Laude felt like Buddhism was more inclined towards philosophy and psychology rather than towards the issue of spirituality. For Laude, the word spirituality was innately connected to the 'spirit.' At that point of desperation, he discovered 'The Crisis of the Modern World' by René Guénon.
“I am from France which is a highly 'secularised' country, and most people are not interested in spiritual matters. The world in which I was living was self contained, an illusion in a sense, and I began to think that reality as such could not be bad. The very fact that I realised that reality could not be bad was proof that there was a reality. Guénon's book was a kind of revelation for me because I sensed that I was not the only one who felt that way. There was a whole body of people, teachings and experiences that link all these individuals back to the origin and the divine,” he said.

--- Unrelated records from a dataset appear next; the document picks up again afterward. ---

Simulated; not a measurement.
{"formula": "MoFe2B4", "space_group": "Immm", "property": "optical response and colour of a metal", "method": {"name": "r²SCAN", "program": "dft", "known_error": "In our tests on 21 metals, its reflectance near 633 nm missed the measured one by 4 percentage points in the median, but by 19 to 28 in copper, TiN and AuAl₂, and in an earlier test by 38 in VN."}, "notes": ["The spectrum is that of independent particles, without local fields or spin–orbit coupling. The free electrons' damping isn't calculated, but taken as 0.1 eV. The transitions between bands are smeared by 0.1 eV, and their lifetimes, which would smooth peaks and dips, are left out.", "A reflectance is a flat surface's at normal incidence, and the colour is that of its mirror reflection in daylight. They and ε are means over polarisations. The film is free-standing and has that mean ε, and the sunlight is AM1.5G. The sphere is far smaller than the wavelength, and a value for a range is a mean over photon energy.", "These are the figures of the magnetic order that is given, and can change much with that order. The plasma energy and colour can be far off if the moments are false. Its magnetic order, with its orbitals, has less symmetry than the structure, and so adds to any difference between polarisations. Domains, or warmth, would average that part out.", "The lowest plasmon is taken as the first energy at which ε₁ rises through zero with an ε₂ under 2, or under 5 if that zero is sharp.", "The remaining notes are on the crystal's structure and ground state.", "r²SCAN puts the magnetic metals Cr, Fe and Co too low in energy beside many of their compounds, so one that has been made can seem unstable, most of all where that element is among its competing phases.", "r²SCAN can give a metal moments that are too large, or that the real one lacks, and can choose the wrong order."], "caution": "The crystal's structure or ground state is in some doubt; see the notes after the results.", "structure": {"cell": {"a": 2.968, "b": 3.103, "c": 12.72}, "sites": [["Mo", "2a", 0, 0, 0], ["Fe", "4j", 0.5, 0, 0.1842], ["B", "4i", 0, 0, 0.4273], ["B", "4j", 0.5, 0, 0.3504]], "relaxed_in": "r²SCAN", "starting_structure": "a calculated one from the Materials Project"}, "values": {"unscreened_plasma_energy_of_free_electrons_eV": 3.47, "polarisation_of_plasmon_and_onset": "along a", "lowest_plasmon_eV": null, "interband_onset_eV": null, "reflectance_percent": {"450 nm": 51, "550 nm": 54, "633 nm": 54, "650 nm": 54}, "permittivity_at_633_nm": {"ε1": 6.7, "ε2": 25}, "interband_ε2": {"0.5 eV": 62, "0.75 eV": 38, "1 eV": 35, "1.25 eV": 29, "1.5 eV": 25, "2 eV": 25, "3 eV": 17, "5 eV": 10}, "colour_CIELAB": {"L*": 78, "a*": 0, "b*": 2, "C*": 2}, "sunlight_absorbed_by_an_opaque_piece_percent": 44, "daylight_through_a_10_nm_film_percent": 19, "width_of_hyperbolic_range_eV": null, "absorption_of_a_small_sphere_in_water_um2_per_um3": {"400 to 700 nm": 12, "700 to 1350 nm": 4.5}, "mean_interband_ε2_from_800_to_2500_nm": 36}, "ground_state": {"method": "r²SCAN", "program": "dft", "energy_above_hull_meV_per_atom": 30, "magnetic_order": "antiferromagnetic"}, "notes_on_the_results": {"notes": ["The free electrons' plasma energy is 3.47 eV (4.0 along a, 3.5 along b and 2.8 along c). The plasmon is given for light polarised along a, where the crystal conducts best. That polarisation's ε₁ first rises through zero at 0.87 eV, but with an ε₂ of 36 that is too damped to count as a plasmon. That polarisation has no plasmon up to 24 eV.", "For light polarised along a, the ε₂ of the transitions between bands is already over 1 at 0.3 eV, the lowest energy that is looked at, so no onset is given.", "At 633 nm, depending on the polarisation, it reflects 49% along a, 54% along b and 57% along c, a contrast of 8 points.", "The absorption of a small sphere of it in water has no strong, clear peak between 0.5 and 5 eV, but rises to 43 μm² per μm³ by 5 eV. The sphere's plasmon needs ε₁ near −3.5 and a small ε₂.", "From 6.45 eV to 8 eV, the highest that is looked at, ε₁ is negative for one polarisation and positive for another, and that is the widest of several such stretches. But to count as hyperbolic it has to be larger in size than ε₂ in both, and no such range is 0.05 eV wide. Within that stretch it comes nearest at 7.97 eV, where ε is −0.30 + 8.5i along a, −0.92 + 7.6i along b and 0.90 + 7.5i along c.", "The order of its spins splits polarisations that the structure makes alike, so its contrast between polarisations and any hyperbolic range may owe something to that order, and aren't given as values.", "The remaining notes are on the crystal's structure and ground state.", "In its magnetic order, a distortion strains the crystal by up to 0.2%, which is averaged out in the structure that is given."]}, "run_times": {"this_property": ["r²SCAN single point with independent-particle optics (14 atoms, 864 k-points, 73 empty bands, spin-polarised): 26 min on 16 vCPUs (AMD EPYC)."]}}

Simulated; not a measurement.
{"formula": "Ba2Cu3F12", "space_group": "P-1", "property": "effective masses", "method": {"name": "r²SCAN without spin–orbit coupling or phonons, as the bare bands' conductivity masses, averaged over each edge's carriers at 300 K", "program": "The DFT code and BoltzTraP2 26.3.1", "known_error": "We have no test on magnets, whose masses depend strongly on the functional."}, "notes": ["A carrier's mass is the harmonic mean over directions.", "The distance to the next band is the least at one k-point, among the states within 0.1 eV of the edge.", "The moments are held in their order, which a real crystal may have lost at 300 K. Another order, even of nearly the same energy, can halve or double a heavy mass.", "Values are capped at 50 mₑ. A heavier mass is only rough, and the interpolation's noise can make it far too light.", "The remaining notes are on the crystal's structure and ground state.", "r²SCAN can choose the wrong magnetic order, or give one to a crystal that really has none."], "caution": "Some of these results are doubtful; see the notes after them.", "structure": {"cell": {"a": 5.268, "b": 6.831, "c": 7.389, "alpha": 64.28, "beta": 71.01, "gamma": 73.35}, "sites": [["Ba", "2i", 0.2093, 0.2943, 0.2581], ["Cu", "1a", 0, 0, 0], ["Cu", "2i", 0.44, 0.7227, 0.337], ["F", "2i", 0.0503, 0.7179, 1.0001], ["F", "2i", 0.1066, 0.8861, 0.2586], ["F", "2i", 0.254, 0.4637, 0.5418], ["F", "2i", 0.3771, 0.0311, 0.8401], ["F", "2i", 0.3206, 0.8453, 0.5389], ["F", "2i", 0.4686, 0.4074, 0.8554]], "relaxed_in": "r²SCAN", "starting_structure": "a guess, made by putting other elements into another crystal's structure, and relaxing or resizing it with learned potentials"}, "values": {"electron_mass_mₑ": 1.5, "electron_masses_by_direction_mₑ": {"at 2° from [11−1]": 0.52, "at 19° from [1−11]": 16, "at 6° from [1−1−1]": "over 50"}, "electron_density_of_states_mass_mₑ": 5.1, "effective_density_of_conduction_states_at_300_K_per_cm3": 2.9e+20, "distance_to_the_next_conduction_band_of_its_spin_eV": 0.45, "hole_mass_mₑ": 2.5, "hole_masses_by_direction_mₑ": {"along [11−1]": 0.83, "at 20° from [1−11]": "over 50", "at 6° from [1−1−1]": "over 50"}, "hole_density_of_states_mass_mₑ": 7.3, "effective_density_of_valence_states_at_300_K_per_cm3": 5e+20, "distance_to_the_next_valence_band_of_its_spin_eV": 0.92}, "ground_state": {"method": "r²SCAN", "program": "dft", "energy_above_hull_meV_per_atom": 0, "magnetic_order": "antiferromagnetic"}, "notes_on_the_results": {"notes": ["Electrons: 0.52 mₑ at 2° from [11−1], 16.5 at 19° from [1−11] and 600 at 6° from [1−1−1], with a harmonic mean of 1.51. Their density-of-states mass, with all bands and valleys, is 5.13 mₑ. At the edge's own wavevector, the next band of its spin lies 0.61 eV higher. Among the states within 0.1 eV of the edge, that vertical distance falls to about 0.45 eV.", "Holes: 0.83 mₑ along [11−1], 99 at 20° from [1−11] and 470 at 6° from [1−1−1], with a harmonic mean of 2.47. Their density-of-states mass, with all bands and valleys, is 7.34 mₑ. At the edge's own wavevector, the next band of its spin lies 1.03 eV lower. Among the states within 0.1 eV of the edge, that vertical distance falls to about 0.92 eV.", "The gap of these bands, 0.11 eV, is well under HSE06's, 0.65, but HSE06 can overstate the gaps of such compounds, so either may be the nearer.", "The real crystal may be a metal, without these band edges.", "The magnetic cell is twice as large as the crystal's primitive cell. That folds the bands, so the next band can be the same one, brought from another wavevector.", "The remaining notes are on the crystal's structure and ground state.", "Without a U, the gap in r²SCAN of a compound with moments on an open d shell can be several times too narrow."]}, "run_times": {"this_property": ["r²SCAN single point with band energies, 5 runs (34 atoms, 120 k-points, spin-polarised): from 78 s (bands at 62 k-points) to 2.4 min (bands at 320 k-points) on 16 vCPUs (AMD EPYC), summing to 10 min.", "BoltzTraP2, band interpolation and Boltzmann transport (34 atoms, 6 bands, 593 irreducible k-points): 5 s on 4 vCPUs (AMD EPYC).", "Together these used 2.7 vCPU-hours."]}}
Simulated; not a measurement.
{"formula": "Gd3BiO4I4", "space_group": "Amm2", "property": "magnetic ground state among collinear orders", "method": {"name": "r²SCAN+rVV10", "program": "dft", "known_error": "On compounds whose moments are Gd's in our tests, it told rightly whether a magnet has a net moment or is an antiferromagnet in 74 of 88, and gave a net moment to 14 of the 68 antiferromagnets. Its competing phases and elements may have used any of our builds. Put on one zero, their energies agreed within 0.13 meV per atom in nine of ten, but about one magnetic run in fifty ended in another state."}, "notes": ["The moments are spins alone, and a site's is that within a sphere whose radius is about 0.4 of its atom's shortest bond.", "A label such as Gd1 counts that element's sites, in the structure's order.", "The values with spin–orbit coupling rest on a further run, with no atom moved and the spins started along c. All the others leave it out.", "Without spin–orbit coupling, a wide gap in r²SCAN+rVV10 of an oxide of Bi is typically within about 10% of the measured edge of absorption.", "With spin–orbit coupling a gap in r²SCAN+rVV10 is usually too narrow, so it needn't be nearer the real one than the gap without."], "caution": "Some of these results are doubtful; see the notes after them.", "values": {"magnetic_order": "antiferromagnetic", "kind_of_order_is_decided_in_this_method": false, "net_moment_μB_per_formula_unit": 0.0, "site_moments_μB": {"Gd1": [6.86, -6.86], "Gd2": [6.85, -6.85]}, "with_spin_orbit": {"sizes_of_spin_moments_μB": {"Gd": 6.83}}, "without_it_on_the_same_k_points": {"sizes_of_spin_moments_μB": {"Gd": 6.86}}, "list_of_orders": [{"order": "the ground state's order (spins opposed in all of the Gd1–Gd2 pairs at 3.61 Å, none of the Gd2–Gd2 pairs at 3.97 Å, all at 4.00 Å and half of the Gd1–Gd2 pairs at 7.46 Å)", "energy_meV_per_magnetic_atom": -3.2}, {"order": "spins opposed in half of the Gd1–Gd2 pairs at 3.61 Å, all of the Gd2–Gd2 pairs at 3.97 Å, all at 4.00 Å and half of the Gd1–Gd2 pairs at 7.46 Å", "energy_meV_per_magnetic_atom": -3.0}, {"order": "spins opposed in all of the Gd1–Gd2 pairs at 3.61 Å, none of the Gd2–Gd2 pairs at 3.97 Å, none at 4.00 Å and all of the Gd1–Gd2 pairs at 7.46 Å", "energy_meV_per_magnetic_atom": -2.9}, {"order": "parallel spins", "energy_meV_per_magnetic_atom": 0}]}, "structure": {"cell": {"a": 3.966, "b": 7.95, "c": 18.392}, "sites": [["Gd", "2a", 0, 0, 0], ["Gd", "4e", 0.5, 0.2484, 0.1241], ["Bi", "2a", 0, 0, 0.4988], ["O", "2b", 0.5, 0, 0.063], ["O", "2b", 0.5, 0, 0.5629], ["O", "4d", 0, 0.2482, 0.5627], ["I", "2a", 0, 0, 0.2254], ["I", "2a", 0, 0, 0.7244], ["I", "4e", 0.5, 0.2404, 0.8978]], "relaxed_in": "r²SCAN+rVV10", "starting_structure": "a calculated one, made by putting other elements into a structure from the Materials Project or the Crystallography Open Database and relaxing it with the learned potential PET-OMat"}, "ground_state": {"method": "r²SCAN+rVV10", "program": "dft", "energy_above_hull_meV_per_atom": 5}, "notes_on_the_results": {"notes": ["By their coarse meshes of k-points, the list's energies can be several meV off.", "The magnetic order is undecided, since the lowest states are too close to rank with confidence. One of them has a net moment of 7.0 μB per formula unit, and the values are for another. Spins are opposed in all of the Gd1–Gd2 pairs at 3.61 Å and in none of the Gd2–Gd2 pairs at 3.95 Å. The spins form alternating (011) layers, 0.9 to 3.7 Å apart.", "This is the lowest state found from 11 collinear starts. The list's distances and energies, per Gd, are from rougher runs with fewer k-points, on the structure relaxed from parallel spins. With the two compared states relaxed and with the full k-points, this state lies 3.2 meV per Gd below parallel spins. The gap depends on the order: in r²SCAN+rVV10 and on the same k-points, another state, with a net moment of 7.0 μB per formula unit, has a gap that is 0.07 eV narrower. The list leaves out further states, from −2.9 up.", "The ground state's band edges weren't searched for again with spin–orbit coupling, so its gap with that may be too wide."]}}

When Anna Corcchiarella initially visited Bangladesh, the first question she was asked was 'Are you Christian?' This greatly disturbed the researcher as she felt her religion was hers alone and no one had any business asking her about it.
“I was in search for something, not really a practice but something that could help me understand my spiritual existence. I never found that until I met the Sufis in Mirshoray (the modern Sufi tariqa 'Biswa Darbar Amantola' in Mirshoray, Chittagong). When I found them amidst all this noise and trouble, it felt so nice; it was silent, peaceful and different. Even now whenever I want to find a bit of peace, I go to Mirshoray to my guru,” said Corcchiarella.
There's a common belief that religion and spirituality are synonymous. Theologian David Burrell disagrees with this misguided notion. In a separate interview with The Star Magazine, Burrell said, “If a religious tradition nourishes you, if it feeds you, if it brings you to a new level of existence then that's spirituality. But religions don't always do that.”
Burrell also spoke of suffering as a means to transformation. He believes that instead of “dealing” with suffering, we should embrace it to truly discover ourselves.
“The West wants to handle suffering, to cope with it. I think we have to discover it, and faith helps us to discover that suffering does not simply mean pain. It means undergoing something that we'd rather just manage. Think of marriage for a moment, if we try to manage marriage then it's finished. But if you try to undergo it, that is if you take what's attractive, and also what's painful, then you could make it work,” he added.
At another session on spirituality titled 'Spiritual Writing in the Modern World', scholar Mara Matta spoke of how spiritually was embedded in not just written texts but in oral expressions as well. Explaining that oral texts have precedence over the written word which came much later, Matta argues that even though we might be more attached to the written word, the fact remains that spirituality was conveyed through songs and poetry.
“You can convey the universe in one single symbol in Chinese or Japanese traditions. In Taoism, the ideogram of 'tao' contains in itself the philosophies of the world. Even Buddhism at its beginning didn't have any statues or idols. The only image you would have found in the initial days of Buddhism was the feet of the Buddha on the wheels of the doctrine.”
Citing the example of Tibetan mystics, Matta explained that the great Tibetan saint Milarepa is always portrayed with a hand close to his ear, signifying that he's constantly listening while he sits amidst nature. While the Western world might think that he's waiting for a muse or inspiration, Matta stated that the truth is that the nature around him is his only muse.
The path to spirituality is a tricky one but the one thing that one learnt from these two perceptive sessions is that even though there can be no faith without doubt, we can't be over-suspicious when it comes to matters of the spirit.